Polar coordinates are a way to describe a point in a plane using a distance and an angle. This system is different from the more common Cartesian or rectangular coordinates, which use an x-y grid.
In polar coordinates, a point is represented as \((r, \theta)\), where:

• \(r\) is the radial distance from the origin (the center of the grid) to the point.
• \(\theta\) is the angle measured from the positive x-axis to the line connecting the origin to the point.

One important thing to remember is that angles can be measured in either degrees or radians. In most mathematical contexts, radians are preferred.
This system is particularly useful in scenarios involving rotation or circular motion. Converting between polar and rectangular coordinates helps us better understand and visualize these points.
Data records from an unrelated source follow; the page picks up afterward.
Crystal, System, Method, Remark, Common logarithm of the desorption rate coefficient k_des in s⁻¹ at 200 °C, Common logarithm of the desorption rate coefficient k_des in s⁻¹ at 300 °C, Common logarithm of the desorption rate coefficient k_des in s⁻¹ at 400 °C
RhCl(CO)2 adsorbed on the Rh(211) surface, -, detailed balance with unit sticking on r2SCAN+rVV10//rev-vdW-DF2, "the same calculation in rev-vdW-DF2 missed its lab check on binding energies; some starts fell apart, so it may be short-lived; the slab's lower magnetic state isn't used", -34.4, -25.4, -19.1
Al/Rh-terminated RhAl(110) with adsorbed Al(CH3)3, -, detailed balance with unit sticking on rev-vdW-DF2, this method missed its lab check on binding energies, 2.9, 5.4, 7.2
BH3 adsorbed on the Ru(10-11) surface, -, detailed balance with unit sticking on rev-vdW-DF2, this method missed its lab check on binding energies, -15.3, -9.7, -5.8
Al/Sc-terminated Al3Sc(111) with adsorbed AlH2I, -, detailed balance with unit sticking on optB88-vdW//rev-vdW-DF2, "the same calculation in rev-vdW-DF2 missed its lab check on binding energies; some starts fell apart, so it may be short-lived", -2.7, 0.7, 3.0
SiF2 adsorbed on the W(110) surface, -, detailed balance with unit sticking on optB88-vdW//rev-vdW-DF2, the same calculation in rev-vdW-DF2 missed its lab check on binding energies, -8.0, -3.7, -0.7
atomic Cl adsorbed on Al-terminated θ-CuAl2(001), -, detailed balance with unit sticking on RPBE//rev-vdW-DF2, the same calculation in rev-vdW-DF2 missed its lab check on binding energies, -23.9, -17.3, -12.7
adsorbed Al(C2H5)I2 on Al-terminated Al3Ta(110), -, detailed balance with unit sticking on r2SCAN+rVV10//rev-vdW-DF2, the same calculation in rev-vdW-DF2 missed its lab check on binding energies, -6.2, -1.9, 1.0
Ir(cod)Cp adsorbed on Ir(211), "cod: 1,5-cyclooctadiene", detailed balance with unit sticking on optB88-vdW//rev-vdW-DF2, the same calculation in rev-vdW-DF2 missed its lab check on binding energies, -5.1, -1.0, 1.8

First-principles data

Formula  Case  Method  Mean oxygen-copper bond length to the surface [Å]  Mean net Bader charge of the largest adsorbed fragment per molecule [e]  Change in the cell's dipole moment from the uninhibited surface (positive if its positive end points outward) [e Å]
Cu2O(100) model of the Cu native oxide, with 5.6 bridging OH sites per nm²  full inhibitor layer of acetylacetone (enol) (bound by Hacac + OH* → C5H7O2* + H2O), supercell area 1.43 nm², surface density 2.8 molecules per nm²  r2SCAN+rVV10  2.00  -0.74  0.92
monoclinic Ga2Ge2O7 (space group P2_1/c, #14) by HSE => calculated least direct gap 4.56 eV
triclinic NbSb2O5Cl (space group P-1, #2) by HSE => calculated least direct gap 3.59 eV, calculated band gap with spin-orbit coupling 2.87 eV
orthorhombic CdBeS2 (space group Pca2_1, #29) by HSE => calculated least direct gap 3.61 eV
monoclinic Na3Ti6O14 (space group Pm, #6) by r²SCAN => calculated least direct gap 1.41 eV
tetragonal LiMgZnGaTe4 (space group I-4, #82) by HSE06+D3 => calculated least direct gap 2.55 eV, calculated band gap with spin-orbit coupling 2.18 eV, density 4.89 g/cm³, energy above competing phases 26 meV/atom
orthorhombic BaTb2O4 (space group Pnma, #62) by HSE (remark: 4f levels left out) => calculated least direct gap 4.72 eV
monoclinic Li6Be2O5 (space group C2, #5) by r²SCAN => calculated least direct gap 6.10 eV
tetragonal AgAl5S8 (space group P-42m, #111) by HSE => calculated least direct gap 3.24 eV, calculated band gap with spin-orbit coupling 2.92 eV
double perovskite Sr2CaIrO6 by HSE => calculated least direct gap 1.96 eV
orthorhombic Hf2N2Te (space group Immm, #71) by HSEsol => calculated least direct gap 1.56 eV, calculated band gap with spin-orbit coupling 1.45 eV, density 9.10 g/cm³, energy above competing phases 17 meV/atom
orthorhombic NaInGeSe4 (space group I222, #23) by HSE => calculated least direct gap 2.21 eV, calculated band gap with spin-orbit coupling 2.21 eV
monoclinic Ba3PtZrS6 (space group Cc, #9) by HSE => calculated least direct gap 2.62 eV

Rectangular coordinates, also known as Cartesian coordinates, express a point in terms of its horizontal and vertical distances from the origin. This method uses the familiar x-y grid format.
The rectangular coordinate system can represent any point by its \(x\) and \(y\) values:

• \(x\) is the horizontal distance from the origin.
• \(y\) is the vertical distance from the origin.

Whether dealing with graphs, functions, or geometry, rectangular coordinates are often the default mode of representation.
Understanding how to switch between rectangular and polar coordinates broadens your ability to solve different types of problems, especially those involving complex patterns or movements.

Trigonometry bridges the gap between polar and rectangular coordinates. The key trigonometric relationships used for conversion come from the basics of a right triangle:

• The cosine function \(\cos(\theta)\) gives the adjacent side over the hypotenuse.
• The sine function \(\sin(\theta)\) gives the opposite side over the hypotenuse.

For conversion:

• To find the x-coordinate (rectangular): \(x = r \cos(\theta)\)
• To find the y-coordinate (rectangular): \(y = r \sin(\theta)\)

These equations arise from projecting the point onto the x and y axes using the unit circle as a reference.
By understanding these relationships, you can easily translate between polar and rectangular forms, enhancing your problem-solving toolkit.